● **What is needed**
All the data below needs to be retyped exactly as shown.

● **Data block**
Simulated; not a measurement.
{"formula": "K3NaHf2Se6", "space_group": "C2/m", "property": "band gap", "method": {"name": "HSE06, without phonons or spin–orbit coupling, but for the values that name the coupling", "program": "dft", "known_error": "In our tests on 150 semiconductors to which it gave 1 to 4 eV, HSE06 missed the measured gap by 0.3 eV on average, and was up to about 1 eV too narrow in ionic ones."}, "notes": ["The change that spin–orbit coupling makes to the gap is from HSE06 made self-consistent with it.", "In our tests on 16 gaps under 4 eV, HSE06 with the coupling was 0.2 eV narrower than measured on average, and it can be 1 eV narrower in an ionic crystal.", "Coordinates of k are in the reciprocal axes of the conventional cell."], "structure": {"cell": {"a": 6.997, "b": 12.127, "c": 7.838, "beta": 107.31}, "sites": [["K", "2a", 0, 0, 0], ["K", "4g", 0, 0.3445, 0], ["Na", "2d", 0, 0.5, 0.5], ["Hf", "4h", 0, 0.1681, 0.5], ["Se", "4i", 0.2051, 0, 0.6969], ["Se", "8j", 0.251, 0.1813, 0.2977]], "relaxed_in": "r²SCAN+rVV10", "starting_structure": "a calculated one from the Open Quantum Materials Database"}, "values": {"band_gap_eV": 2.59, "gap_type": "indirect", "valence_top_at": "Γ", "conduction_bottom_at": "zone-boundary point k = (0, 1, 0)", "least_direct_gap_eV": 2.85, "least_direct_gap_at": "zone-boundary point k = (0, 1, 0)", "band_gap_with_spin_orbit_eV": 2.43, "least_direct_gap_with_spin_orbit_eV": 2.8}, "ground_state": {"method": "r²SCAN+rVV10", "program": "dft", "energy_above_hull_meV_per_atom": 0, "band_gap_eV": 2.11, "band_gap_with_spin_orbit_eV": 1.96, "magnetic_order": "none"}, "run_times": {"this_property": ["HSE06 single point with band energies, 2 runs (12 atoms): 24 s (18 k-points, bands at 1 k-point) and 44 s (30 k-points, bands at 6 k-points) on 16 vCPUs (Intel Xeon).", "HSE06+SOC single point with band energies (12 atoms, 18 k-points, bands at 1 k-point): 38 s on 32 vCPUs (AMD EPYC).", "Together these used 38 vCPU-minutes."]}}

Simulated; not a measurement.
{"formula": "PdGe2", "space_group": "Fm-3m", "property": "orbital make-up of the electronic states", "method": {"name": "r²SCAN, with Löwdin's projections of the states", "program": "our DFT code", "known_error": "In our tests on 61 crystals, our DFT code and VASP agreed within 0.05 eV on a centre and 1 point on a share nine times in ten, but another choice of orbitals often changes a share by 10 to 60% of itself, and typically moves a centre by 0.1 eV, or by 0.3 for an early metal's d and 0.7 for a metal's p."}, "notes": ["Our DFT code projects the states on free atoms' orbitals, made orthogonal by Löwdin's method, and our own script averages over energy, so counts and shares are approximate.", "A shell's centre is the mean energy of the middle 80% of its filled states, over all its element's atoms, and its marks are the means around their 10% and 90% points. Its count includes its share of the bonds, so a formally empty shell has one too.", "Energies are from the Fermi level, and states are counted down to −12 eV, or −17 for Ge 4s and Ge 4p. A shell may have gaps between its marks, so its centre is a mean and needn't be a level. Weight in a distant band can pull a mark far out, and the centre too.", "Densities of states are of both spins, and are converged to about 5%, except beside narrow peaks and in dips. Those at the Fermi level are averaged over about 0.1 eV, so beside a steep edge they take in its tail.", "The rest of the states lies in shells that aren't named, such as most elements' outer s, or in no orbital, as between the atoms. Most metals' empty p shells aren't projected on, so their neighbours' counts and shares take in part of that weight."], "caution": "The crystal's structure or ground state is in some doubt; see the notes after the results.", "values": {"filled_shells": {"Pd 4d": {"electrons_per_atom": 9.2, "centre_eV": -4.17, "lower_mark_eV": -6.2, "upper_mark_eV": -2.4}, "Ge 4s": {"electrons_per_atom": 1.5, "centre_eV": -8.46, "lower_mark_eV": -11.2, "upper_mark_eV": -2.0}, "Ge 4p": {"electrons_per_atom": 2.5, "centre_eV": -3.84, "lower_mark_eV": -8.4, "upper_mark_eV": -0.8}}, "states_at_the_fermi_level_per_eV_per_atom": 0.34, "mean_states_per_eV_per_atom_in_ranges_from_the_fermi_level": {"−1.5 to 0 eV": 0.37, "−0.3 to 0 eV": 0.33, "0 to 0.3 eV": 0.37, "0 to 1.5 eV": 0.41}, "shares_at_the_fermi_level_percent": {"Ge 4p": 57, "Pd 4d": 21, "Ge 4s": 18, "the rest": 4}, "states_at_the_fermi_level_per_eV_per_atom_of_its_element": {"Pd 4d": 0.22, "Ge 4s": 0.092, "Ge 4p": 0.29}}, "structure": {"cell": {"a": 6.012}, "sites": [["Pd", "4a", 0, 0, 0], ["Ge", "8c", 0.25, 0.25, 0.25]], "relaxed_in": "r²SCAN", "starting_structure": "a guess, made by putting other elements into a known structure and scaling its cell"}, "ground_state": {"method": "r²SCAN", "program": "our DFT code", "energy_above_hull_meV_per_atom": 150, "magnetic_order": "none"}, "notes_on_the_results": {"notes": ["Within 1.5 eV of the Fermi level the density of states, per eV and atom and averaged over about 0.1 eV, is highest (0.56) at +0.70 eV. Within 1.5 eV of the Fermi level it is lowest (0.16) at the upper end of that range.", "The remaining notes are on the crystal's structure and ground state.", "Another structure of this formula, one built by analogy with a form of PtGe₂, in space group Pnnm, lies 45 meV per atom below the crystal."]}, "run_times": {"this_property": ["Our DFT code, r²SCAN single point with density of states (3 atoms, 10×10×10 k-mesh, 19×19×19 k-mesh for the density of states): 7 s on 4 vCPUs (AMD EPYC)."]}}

● **Worked solution**
Simulated; not a measurement.
{"formula": "K3NaHf2Se6", "space_group": "C2/m", "property": "band gap", "method": {"name": "HSE06, without phonons or spin–orbit coupling, but for the values that name the coupling", "program": "dft", "known_error": "In our tests on 150 semiconductors to which it gave 1 to 4 eV, HSE06 missed the measured gap by 0.3 eV on average, and was up to about 1 eV too narrow in ionic ones."}, "notes": ["The change that spin–orbit coupling makes to the gap is from HSE06 made self-consistent with it.", "In our tests on 16 gaps under 4 eV, HSE06 with the coupling was 0.2 eV narrower than measured on average, and it can be 1 eV narrower in an ionic crystal.", "Coordinates of k are in the reciprocal axes of the conventional cell."], "structure": {"cell": {"a": 6.997, "b": 12.127, "c": 7.838, "beta": 107.31}, "sites": [["K", "2a", 0, 0, 0], ["K", "4g", 0, 0.3445, 0], ["Na", "2d", 0, 0.5, 0.5], ["Hf", "4h", 0, 0.1681, 0.5], ["Se", "4i", 0.2051, 0, 0.6969], ["Se", "8j", 0.251, 0.1813, 0.2977]], "relaxed_in": "r²SCAN+rVV10", "starting_structure": "a calculated one from the Open Quantum Materials Database"}, "values": {"band_gap_eV": 2.59, "gap_type": "indirect", "valence_top_at": "Γ", "conduction_bottom_at": "zone-boundary point k = (0, 1, 0)", "least_direct_gap_eV": 2.85, "least_direct_gap_at": "zone-boundary point k = (0, 1, 0)", "band_gap_with_spin_orbit_eV": 2.43, "least_direct_gap_with_spin_orbit_eV": 2.8}, "ground_state": {"method": "r²SCAN+rVV10", "program": "dft", "energy_above_hull_meV_per_atom": 0, "band_gap_eV": 2.11, "band_gap_with_spin_orbit_eV": 1.96, "magnetic_order": "none"}, "run_times": {"this_property": ["HSE06 single point with band energies, 2 runs (12 atoms): 24 s (18 k-points, bands at 1 k-point) and 44 s (30 k-points, bands at 6 k-points) on 16 vCPUs (Intel Xeon).", "HSE06+SOC single point with band energies (12 atoms, 18 k-points, bands at 1 k-point): 38 s on 32 vCPUs (AMD EPYC).", "Together these used 38 vCPU-minutes."]}}

Simulated; not a measurement.
{"formula": "PdGe2", "space_group": "Fm-3m", "property": "orbital make-up of the electronic states", "method": {"name": "r²SCAN, with Löwdin's projections of the states", "program": "our DFT code", "known_error": "In our tests on 61 crystals, our DFT code and VASP agreed within 0.05 eV on a centre and 1 point on a share nine times in ten, but another choice of orbitals often changes a share by 10 to 60% of itself, and typically moves a centre by 0.1 eV, or by 0.3 for an early metal's d and 0.7 for a metal's p."}, "notes": ["Our DFT code projects the states on free atoms' orbitals, made orthogonal by Löwdin's method, and our own script averages over energy, so counts and shares are approximate.", "A shell's centre is the mean energy of the middle 80% of its filled states, over all its element's atoms, and its marks are the means around their 10% and 90% points. Its count includes its share of the bonds, so a formally empty shell has one too.", "Energies are from the Fermi level, and states are counted down to −12 eV, or −17 for Ge 4s and Ge 4p. A shell may have gaps between its marks, so its centre is a mean and needn't be a level. Weight in a distant band can pull a mark far out, and the centre too.", "Densities of states are of both spins, and are converged to about 5%, except beside narrow peaks and in dips. Those at the Fermi level are averaged over about 0.1 eV, so beside a steep edge they take in its tail.", "The rest of the states lies in shells that aren't named, such as most elements' outer s, or in no orbital, as between the atoms. Most metals' empty p shells aren't projected on, so their neighbours' counts and shares take in part of that weight."], "caution": "The crystal's structure or ground state is in some doubt; see the notes after the results.", "values": {"filled_shells": {"Pd 4d": {"electrons_per_atom": 9.2, "centre_eV": -4.17, "lower_mark_eV": -6.2, "upper_mark_eV": -2.4}, "Ge 4s": {"electrons_per_atom": 1.5, "centre_eV": -8.46, "lower_mark_eV": -11.2, "upper_mark_eV": -2.0}, "Ge 4p": {"electrons_per_atom": 2.5, "centre_eV": -3.84, "lower_mark_eV": -8.4, "upper_mark_eV": -0.8}}, "states_at_the_fermi_level_per_eV_per_atom": 0.34, "mean_states_per_eV_per_atom_in_ranges_from_the_fermi_level": {"−1.5 to 0 eV": 0.37, "−0.3 to 0 eV": 0.33, "0 to 0.3 eV": 0.37, "0 to 1.5 eV": 0.41}, "shares_at_the_fermi_level_percent": {"Ge 4p": 57, "Pd 4d": 21, "Ge 4s": 18, "the rest": 4}, "states_at_the_fermi_level_per_eV_per_atom_of_its_element": {"Pd 4d": 0.22, "Ge 4s": 0.092, "Ge 4p": 0.29}}, "structure": {"cell": {"a": 6.012}, "sites": [["Pd", "4a", 0, 0, 0], ["Ge", "8c", 0.25, 0.25, 0.25]], "relaxed_in": "r²SCAN", "starting_structure": "a guess, made by putting other elements into a known structure and scaling its cell"}, "ground_state": {"method": "r²SCAN", "program": "our DFT code", "energy_above_hull_meV_per_atom": 150, "magnetic_order": "none"}, "notes_on_the_results": {"notes": ["Within 1.5 eV of the Fermi level the density of states, per eV and atom and averaged over about 0.1 eV, is highest (0.56) at +0.70 eV. Within 1.5 eV of the Fermi level it is lowest (0.16) at the upper end of that range.", "The remaining notes are on the crystal's structure and ground state.", "Another structure of this formula, one built by analogy with a form of PtGe₂, in space group Pnnm, lies 45 meV per atom below the crystal."]}, "run_times": {"this_property": ["Our DFT code, r²SCAN single point with density of states (3 atoms, 10×10×10 k-mesh, 19×19×19 k-mesh for the density of states): 7 s on 4 vCPUs (AMD EPYC)."]}}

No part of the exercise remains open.